1. What goods and services and how much?
Scarcity of resources prevents us from producing every good and service we want. Hence, there is a need to choose what to produce. In our economic system (mixed market) the price mechanism does this for all goods produced by the private sector. Consumers indicate whether they need the goods and whether they can pay for them. The price consumers are willing to pay acts as a signal to producers whether to continue production or not. The demand or lack of it tells producers what to produce or not to produce.

2. How to produce?
Having decided on what to produce, the question is how should the scarce resources be combined to make the most efficient use of these resources. The main issue is around the use of existing capital and labour (human resources). Again in the market system the price mechanism will decide this. The principle is to keep the cost of production at a minimum given the price of all inputs. The forms (producers) choose the most technically efficient and economically efficient methods of production.

3. For whom to produce?
How will the goods and services produced be distributed in society? In the market economy this is done by the price mechanism. The consumers spend their income on the goods and services they need/want. This is regarded as the consumers voting for their choice of goods. Incomes depend on how many resources individuals own or whether an individual possesses scarce skills. Higher incomes mean greater ability to pay for goods. Consumers demand tells the producers who will buy what goods and how much of these goods.

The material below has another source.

0.3333, 0.1667, 0.5077], ["Ga", 0.5, 0.5, 0.5077], ["Ga", 0.6667, 0.8333, 0.5077], ["Ga", 0.5, 0.0, 0.5077], ["Ga", 0.6667, 0.3333, 0.5077], ["Ga", 0.8333, 0.6667, 0.5077], ["Ga", 0.8333, 0.1667, 0.5077], ["N", 0.1667, 0.6667, 0.4935], ["N", 0.3333, 1.0, 0.4935], ["N", 0.1667, 0.1667, 0.4935], ["N", 0.3333, 0.5, 0.4935], ["N", 0.5, 0.8333, 0.4935], ["N", 0.5, 0.3333, 0.4935], ["N", 0.6667, 0.6667, 0.4935], ["N", 0.8333, 1.0, 0.4935], ["N", 0.6667, 0.1667, 0.4935], ["N", 0.8333, 0.5, 0.4935], ["N", 0.0, 0.8333, 0.4935], ["N", 1.0, 0.3333, 0.4935], ["Ga", 0.1667, 0.6667, 0.45], ["Ga", 0.3333, 1.0, 0.45], ["Ga", 0.1667, 0.1667, 0.45], ["Ga", 0.3333, 0.5, 0.45], ["Ga", 0.5, 0.8333, 0.45], ["Ga", 0.5, 0.3333, 0.45], ["Ga", 0.6667, 0.6667, 0.45], ["Ga", 0.8333, 1.0, 0.45], ["Ga", 0.6667, 0.1667, 0.45], ["Ga", 0.8333, 0.5, 0.45], ["Ga", 0.0, 0.8333, 0.45], ["Ga", 1.0, 0.3333, 0.45], ["N", 0.0, 0.5, 0.4358], ["N", 0.1667, 0.8333, 0.4358], ["N", 0.0, 0.0, 0.4358], ["N", 0.1667, 0.3333, 0.4358], ["N", 0.3333, 0.6667, 0.4358], ["N", 0.3333, 0.1667, 0.4358], ["N", 0.5, 0.5, 0.4358], ["N", 0.6667, 0.8333, 0.4358], ["N", 0.5, 0.0, 0.4358], ["N", 0.6667, 0.3333, 0.4358], ["N", 0.8333, 0.6667, 0.4358], ["N", 0.8333, 0.1667, 0.4358], ["Ga", 0.0, 0.5, 0.3924], ["Ga", 0.1667, 0.8333, 0.3924], ["Ga", 0.0, 0.0, 0.3924], ["Ga", 0.1667, 0.3333, 0.3924], ["Ga", 0.3333, 0.6667, 0.3924], ["Ga", 0.3333, 0.1667, 0.3924], ["Ga", 0.5, 0.5, 0.3924], ["Ga", 0.6667, 0.8333, 0.3924], ["Ga", 0.5, 0.0, 0.3924], ["Ga", 0.6667, 0.3333, 0.3924], ["Ga", 0.8333, 0.6667, 0.3924], ["Ga", 0.8333, 0.1667, 0.3924], ["N", 0.1667, 0.6667, 0.3781], ["N", 0.3333, 1.0, 0.3781], ["N", 0.1667, 0.1667, 0.3781], ["N", 0.3333, 0.5, 0.3781], ["N", 0.5, 0.8333, 0.3781], ["N", 0.5, 0.3333, 0.3781], ["N", 0.6667, 0.6667, 0.3781], ["N", 0.8333, 1.0, 0.3781], ["N", 0.6667, 0.1667, 0.3781], ["N", 0.8333, 0.5, 0.3781], ["N", 0.0, 0.8333, 0.3781], ["N", 1.0, 0.3333, 0.3781], ["H", 0.3333, 1.0, 0.3555], ["H", 0.1667, 0.1667, 0.3555], ["H", 0.3333, 0.5, 0.3555], ["H", 0.5, 0.8333, 0.3555], ["H", 0.6667, 0.6667, 0.3555], ["H", 0.6667, 0.1667, 0.3555], ["H", 0.8333, 0.5, 0.3555], ["H", 0.0, 0.8333, 0.3555], ["H", 1.0, 0.3333, 0.3555], ["Ga", 0.9977, 0.4983, 0.9991], ["Ga", 0.1598, 0.8326, 0.001], ["Ga", 0.9944, 0.9972, 0.003], ["Ga", 0.1645, 0.3323, 0.9986], ["Ga", 0.3287, 0.6628, 0.9993], ["Ga", 0.3264, 0.1625, 0.9989], ["Ga", 0.4949, 0.4982, 0.003], ["Ga", 0.6648, 0.8324, 0.9992], ["Ga", 0.4986, 0.9988, 0.9996], ["Ga", 0.6609, 0.3321, 0.0001], ["Ga", 0.8286, 0.6642, 0.0002], ["Ga", 0.8295, 0.1633, 0.9994], ["N", 0.1634, 0.6658, 0.0134], ["N", 0.3308, 0.9974, 0.0137], ["N", 0.1624, 0.1665, 0.0143], ["N", 0.3258, 0.498, 0.0147], ["N", 0.4958, 0.8297, 0.0136], ["N", 0.4951, 0.3298, 0.0149], ["N", 0.6636, 0.6671, 0.0147], ["N", 0.827, 0.9985, 0.0148], ["N", 0.6644, 0.1657, 0.0136], ["N", 0.8311, 0.4974, 0.0138], ["N", 0.9957, 0.831, 0.0156], ["N", 0.9963, 0.3304, 0.0134], ["Ga", 0.1663, 0.6664, 0.0572], ["Ga", 0.3334, 0.0001, 0.0572], ["Ga", 0.167, 0.1677, 0.0575], ["Ga", 0.3315, 0.4996, 0.0578], ["Ga", 0.4994, 0.8326, 0.0571], ["Ga", 0.4994, 0.3323, 0.0578], ["Ga", 0.6669, 0.6676, 0.0577], ["Ga", 0.8318, 0.9999, 0.0579], ["Ga", 0.6666, 0.1666, 0.0573], ["Ga", 0.8333, 0.4997, 0.0572], ["Ga", 0.9995, 0.8327, 0.0583], ["Ga", 0.9997, 0.3328, 0.057], ["N", 0.0, 0.5, 0.0719], ["N", 0.1667, 0.8333, 0.0719], ["N", 0.0, 0.0, 0.0719], ["N", 0.1667, 0.3333, 0.0719], ["N", 0.3333, 0.6667, 0.0719], ["N", 0.3333, 0.1667, 0.0719], ["N", 0.5, 0.5, 0.0719], ["N", 0.6667, 0.8333, 0.0719], ["N", 0.5, 0.0, 0.0719], ["N", 0.6667, 0.3333, 0.0719], ["N", 0.8333, 0.6667, 0.0719], ["N", 0.8333, 0.1667, 0.0719], ["Ga", 0.0, 0.5, 0.1153], ["Ga", 0.1667, 0.8333, 0.1153], ["Ga", 0.0, 0.0, 0.1153], ["Ga", 0.1667, 0.3333, 0.1153], ["Ga", 0.3333, 0.6667, 0.1153], ["Ga", 0.3333, 0.1667, 0.1153], ["Ga", 0.5, 0.5, 0.1153], ["Ga", 0.6667, 0.8333, 0.1153], ["Ga", 0.5, 0.0, 0.1153], ["Ga", 0.6667, 0.3333, 0.1153], ["Ga", 0.8333, 0.6667, 0.1153], ["Ga", 0.8333, 0.1667, 0.1153], ["N", 0.1667, 0.6667, 0.1296], ["N", 0.3333, 1.0, 0.1296], ["N", 0.1667, 0.1667, 0.1296], ["N", 0.3333, 0.5, 0.1296], ["N", 0.5, 0.8333, 0.1296], ["N", 0.5, 0.3333, 0.1296], ["N", 0.6667, 0.6667, 0.1296], ["N", 0.8333, 1.0, 0.1296], ["N", 0.6667, 0.1667, 0.1296], ["N", 0.8333, 0.5, 0.1296], ["N", 0.0, 0.8333, 0.1296], ["N", 1.0, 0.3333, 0.1296], ["Ga", 0.1667, 0.6667, 0.173], ["Ga", 0.3333, 1.0, 0.173], ["Ga", 0.1667, 0.1667, 0.173], ["Ga", 0.3333, 0.5, 0.173], ["Ga", 0.5, 0.8333, 0.173], ["Ga", 0.5, 0.3333, 0.173], ["Ga", 0.6667, 0.6667, 0.173], ["Ga", 0.8333, 1.0, 0.173], ["Ga", 0.6667, 0.1667, 0.173], ["Ga", 0.8333, 0.5, 0.173], ["Ga", 0.0, 0.8333, 0.173], ["Ga", 1.0, 0.3333, 0.173], ["N", 0.0, 0.5, 0.1872], ["N", 0.1667, 0.8333, 0.1872], ["N", 0.0, 0.0, 0.1872], ["N", 0.1667, 0.3333, 0.1872], ["N", 0.3333, 0.6667, 0.1872], ["N", 0.3333, 0.1667, 0.1872], ["N", 0.5, 0.5, 0.1872], ["N", 0.6667, 0.8333, 0.1872], ["N", 0.5, 0.0, 0.1872], ["N", 0.6667, 0.3333, 0.1872], ["N", 0.8333, 0.6667, 0.1872], ["N", 0.8333, 0.1667, 0.1872], ["Ga", 0.0, 0.5, 0.2307], ["Ga", 0.1667, 0.8333, 0.2307], ["Ga", 0.0, 0.0, 0.2307], ["Ga", 0.1667, 0.3333, 0.2307], ["Ga", 0.3333, 0.6667, 0.2307], ["Ga", 0.3333, 0.1667, 0.2307], ["Ga", 0.5, 0.5, 0.2307], ["Ga", 0.6667, 0.8333, 0.2307], ["Ga", 0.5, 0.0, 0.2307], ["Ga", 0.6667, 0.3333, 0.2307], ["Ga", 0.8333, 0.6667, 0.2307], ["Ga", 0.8333, 0.1667, 0.2307], ["N", 0.1667, 0.6667, 0.2449], ["N", 0.3333, 1.0, 0.2449], ["N", 0.1667, 0.1667, 0.2449], ["N", 0.3333, 0.5, 0.2449], ["N", 0.5, 0.8333, 0.2449], ["N", 0.5, 0.3333, 0.2449], ["N", 0.6667, 0.6667, 0.2449], ["N", 0.8333, 1.0, 0.2449], ["N", 0.6667, 0.1667, 0.2449], ["N", 0.8333, 0.5, 0.2449], ["N", 0.0, 0.8333, 0.2449], ["N", 1.0, 0.3333, 0.2449], ["H", 0.3333, 1.0, 0.2676], ["H", 0.1667, 0.1667, 0.2676], ["H", 0.3333, 0.5, 0.2676], ["H", 0.5, 0.8333, 0.2676], ["H", 0.6667, 0.6667, 0.2676], ["H", 0.6667, 0.1667, 0.2676], ["H", 0.8333, 0.5, 0.2676], ["H", 0.0, 0.8333, 0.2676], ["H", 1.0, 0.3333, 0.2676], ["O", 0.0804, 0.0782, 0.8466], ["Sn", 0.4205, 0.4521, 0.8737], ["Lu", 0.8208, 0.3191, 0.6848], ["O", 0.9858, 0.2974, 0.8379], ["Lu", 0.1063, 0.2928, 0.7506], ["O", 0.0029, 0.5698, 0.7792], ["O", 0.6512, 0.3312, 0.9589], ["O", 0.8475, 0.6656, 0.6612], ["O", 0.4763, 0.4135, 0.7848], ["O", 0.0008, 0.4846, 0.9577], ["O", 0.8051, 0.4233, 0.8913], ["O", 0.8024, 0.0025, 0.8354], ["O", 0.0138, 0.8688, 0.7782], ["O", 0.8746, 0.5565, 0.8299], ["O", 0.3456, 0.1793, 0.6638], ["Sn", 0.8884, 0.5524, 0.7445], ["O", 0.5015, 0.5009, 0.6621], ["O", 0.1584, 0.6472, 0.9057], ["Lu", 0.0136, 0.143, 0.9316], ["O", 0.7335, 0.7318, 0.8458], ["O", 0.0005, 0.5085, 0.6646], ["O", 0.664, 0.7379, 0.7892], ["O", 0.1245, 0.4288, 0.7877], ["Lu", 0.4776, 0.3339, 0.9385], ["Lu", 0.3506, 0.3391, 0.6896], ["O", 0.7296, 0.0501, 0.7151], ["O", 0.9969, 0.2866, 0.7111], ["Sn", 0.717, 0.1503, 0.7515], ["Lu", 0.0732, 0.7534, 0.8101], ["Lu", 0.3506, 0.7558, 0.8729], ["O", 0.0633, 0.592, 0.7207], ["O", 0.4993, 0.8245, 0.9095], ["Lu", 0.8872, 0.378, 0.8088], ["O", 0.6741, 0.814, 0.6653], ["O", 0.1909, 0.3552, 0.6649], ["Sn", 0.9798, 0.8308, 0.9391], ["O", 0.973, 0.983, 0.9625], ["Lu", 0.5487, 0.3183, 0.752], ["O", 0.2595, 0.8205, 0.7846], ["Lu", 0.3624, 0.0271, 0.6865], ["O", 0.478, 0.4943, 0.963], ["Lu", 0.6011, 0.288, 0.873], ["O", 0.5165, 0.1218, 0.7277], ["O", 0.6571, 0.8365, 0.9577], ["Sn", 0.1507, 0.0371, 0.753], ["Lu", 0.5334,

2.2 The Three major flows in the Economy: Production, Income and Spending

The circular flow demonstrates the interaction between the two microeconomic decision making units, the household and the firm (producer). The interaction between the households and firms forms the foundation of the market economy at the microeconomic level. There are two sets of markets in this circular flow, the factor market and goods market.

The circular Flow of Income shows the flow of inputs, outputs and payments between households and firms within an economy. This model captures the essential essence of macroeconomic activity.

The economy is seen as nothing more than:

  • A revolving flow of goods,

  • Production resources, and

  • Financial payments

The three major flows are (Mohr, 2015):

Figure 3: The three major flows in the economy

Video Activity 2.1

The circular flow model illustrates the mechanism by which income is generated from goods and services and how this income is spent. This is best understood by analysing the diagram below:

A Simple Circular Flow Model of Income and Spending

Figure 4: The Circular Flow In The Economy
Source: Mohr, 2015

Contemplate households who are consumers, and firms who are manufacturers and sellers of goods and services in the goods and services market: Firms are purchasers of factors of production and households turn out to be sellers of factors of production in the factor market. The government, who is also a partaker, is responsible for providing public goods and services, such as roads, bridges, etc. for usage by households and firms.

According to Mohr (2010) “For the government to deliver these public goods and services, it collects tax revenue from households and firms. Therefore, we have movement of income in the form of tax paid by firms and consumers and tax collected by the government. In addition, government provides subsidies to firms and households - flow of income. Next, is the financial sector, which mostly includes of financial organisations, where consumers and firms deposit funds and earn interest on savings”. Mohr (2015) further states that “Firms and consumers take loans to invest in capital goods and assets, and have to pay interest on loans. Finally, we present the foreign sector. In the foreign sector, importing countries pay using foreign exchange for imported goods and services, and exporting countries earn foreign currency for exporting goods and services”.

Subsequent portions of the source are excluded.